#### [Exercise details]
Transcribe the entire listing, keeping each word as it is.

#### [Records for processing]
Relaxed structures: BeBr2

In BeBr2, every Br atom was replaced by Cl or I. Each began in the structure of BeBr2, and the atoms and the lattice relaxed within its symmetry.

BeBr2 (Ibam), relaxed in rev-vdW-DF2 (Quantum ESPRESSO):
{"group": "Ibam", "cell": {"a": 5.49, "b": 10.378, "c": 5.539}, "sites": [["Be", "4a", 0, 0, 0.25], ["Br", "8j", 0.2192, 0.1163, 0]]}

BeCl2 (Ibam), held on the lattice of BeBr2, relaxed in r2SCAN+D3(BJ) (VASP):
{"group": "Ibam", "cell": {"a": 5.512, "b": 10.399, "c": 5.526}, "sites": [["Be", "4a", 0, 0, 0.25], ["Cl", "8j", 0.1946, 0.1038, 0]]}

BeCl2 (Ibam), held on the lattice of BeBr2, relaxed in rev-vdW-DF2 (Quantum ESPRESSO):
{"group": "Ibam", "cell": {"a": 5.49, "b": 10.378, "c": 5.539}, "sites": [["Be", "4a", 0, 0, 0.25], ["Cl", "8j", 0.1959, 0.1044, 0]]}

Relaxed crystal structures

La3PbO (Pm-3m), relaxed in r2SCAN:
{"group": "Pm-3m", "cell": {"a": 5.081}, "sites": [["La", "3c", 0, 0.5, 0.5], ["Pb", "1a", 0, 0, 0], ["O", "1b", 0.5, 0.5, 0.5]]}

Ca3IrO (Pm-3m), relaxed in r2SCAN:
{"group": "Pm-3m", "cell": {"a": 4.619}, "sites": [["Ca", "3c", 0, 0.5, 0.5], ["Ir", "1a", 0, 0, 0], ["O", "1b", 0.5, 0.5, 0.5]]}

Ca3AsO (Pm-3m), relaxed in r2SCAN:
{"group": "Pm-3m", "cell": {"a": 4.67}, "sites": [["Ca", "3c", 0, 0.5, 0.5], ["As", "1a", 0, 0, 0], ["O", "1b", 0.5, 0.5, 0.5]]}

SrTaO3 (Pm-3m), relaxed in r2SCAN:
{"group": "Pm-3m", "cell": {"a": 4.032}, "sites": [["O", "3c", 0, 0.5, 0.5], ["Sr", "1a", 0, 0, 0], ["Ta", "1b", 0.5, 0.5, 0.5]]}

Y3PbB (Pm-3m), relaxed in r2SCAN:
{"group": "Pm-3m", "cell": {"a": 5.043}, "sites": [["Y", "3c", 0, 0.5, 0.5], ["Pb", "1a", 0, 0, 0], ["B", "1b", 0.5, 0.5, 0.5]]}
Relaxed point defects in YSrPd2 (P4/mmm)

Each is one defect in a periodic cell, named by the atoms that it adds and removes. Nearby atoms may have rearranged, and its site needn't be the most stable one. Unless it was free, the lattice is the bulk crystal's, which may come from another functional.

One interstitial H atom (HPd4Sr2Y2), relaxed in LDA with the lattice free:
9
Lattice="-3.5466 -3.5466 0 -7.0931 0 0 17.7328 0 -7.0029" pbc="T T T"
Y 7.082 -3.495 -6.941
Y 10.629 -3.495 -6.941
Pd 5.309 -1.722 -5.537
Pd 8.855 -1.722 -5.373
Sr -0.011 -3.495 -3.44
Sr 3.536 -3.495 -3.44
H 1.762 -1.722 -3.438
Pd 1.762 -1.722 -1.507
Pd -1.784 -1.722 -1.343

#### [Written response]
Relaxed structures: BeBr2

In BeBr2, every Br atom was replaced by Cl or I. Each began in the structure of BeBr2, and the atoms and the lattice relaxed within its symmetry.

BeBr2 (Ibam), relaxed in rev-vdW-DF2 (Quantum ESPRESSO):
{"group": "Ibam", "cell": {"a": 5.49, "b": 10.378, "c": 5.539}, "sites": [["Be", "4a", 0, 0, 0.25], ["Br", "8j", 0.2192, 0.1163, 0]]}

BeCl2 (Ibam), held on the lattice of BeBr2, relaxed in r2SCAN+D3(BJ) (VASP):
{"group": "Ibam", "cell": {"a": 5.512, "b": 10.399, "c": 5.526}, "sites": [["Be", "4a", 0, 0, 0.25], ["Cl", "8j", 0.1946, 0.1038, 0]]}

BeCl2 (Ibam), held on the lattice of BeBr2, relaxed in rev-vdW-DF2 (Quantum ESPRESSO):
{"group": "Ibam", "cell": {"a": 5.49, "b": 10.378, "c": 5.539}, "sites": [["Be", "4a", 0, 0, 0.25], ["Cl", "8j", 0.1959, 0.1044, 0]]}

Relaxed crystal structures

La3PbO (Pm-3m), relaxed in r2SCAN:
{"group": "Pm-3m", "cell": {"a": 5.081}, "sites": [["La", "3c", 0, 0.5, 0.5], ["Pb", "1a", 0, 0, 0], ["O", "1b", 0.5, 0.5, 0.5]]}

Ca3IrO (Pm-3m), relaxed in r2SCAN:
{"group": "Pm-3m", "cell": {"a": 4.619}, "sites": [["Ca", "3c", 0, 0.5, 0.5], ["Ir", "1a", 0, 0, 0], ["O", "1b", 0.5, 0.5, 0.5]]}

Ca3AsO (Pm-3m), relaxed in r2SCAN:
{"group": "Pm-3m", "cell": {"a": 4.67}, "sites": [["Ca", "3c", 0, 0.5, 0.5], ["As", "1a", 0, 0, 0], ["O", "1b", 0.5, 0.5, 0.5]]}

SrTaO3 (Pm-3m), relaxed in r2SCAN:
{"group": "Pm-3m", "cell": {"a": 4.032}, "sites": [["O", "3c", 0, 0.5, 0.5], ["Sr", "1a", 0, 0, 0], ["Ta", "1b", 0.5, 0.5, 0.5]]}

Y3PbB (Pm-3m), relaxed in r2SCAN:
{"group": "Pm-3m", "cell": {"a": 5.043}, "sites": [["Y", "3c", 0, 0.5, 0.5], ["Pb", "1a", 0, 0, 0], ["B", "1b", 0.5, 0.5, 0.5]]}
Relaxed point defects in YSrPd2 (P4/mmm)

Each is one defect in a periodic cell, named by the atoms that it adds and removes. Nearby atoms may have rearranged, and its site needn't be the most stable one. Unless it was free, the lattice is the bulk crystal's, which may come from another functional.

One interstitial H atom (HPd4Sr2Y2), relaxed in LDA with the lattice free:
9
Lattice="-3.5466 -3.5466 0 -7.0931 0 0 17.7328 0 -7.0029" pbc="T T T"
Y 7.082 -3.495 -6.941
Y 10.629 -3.495 -6.941
Pd 5.309 -1.722 -5.537
Pd 8.855 -1.722 -5.373
Sr -0.011 -3.495 -3.44
Sr 3.536 -3.495 -3.44
H 1.762 -1.722 -3.438
Pd 1.762 -1.722 -1.507
Pd -1.784 -1.722 -1.343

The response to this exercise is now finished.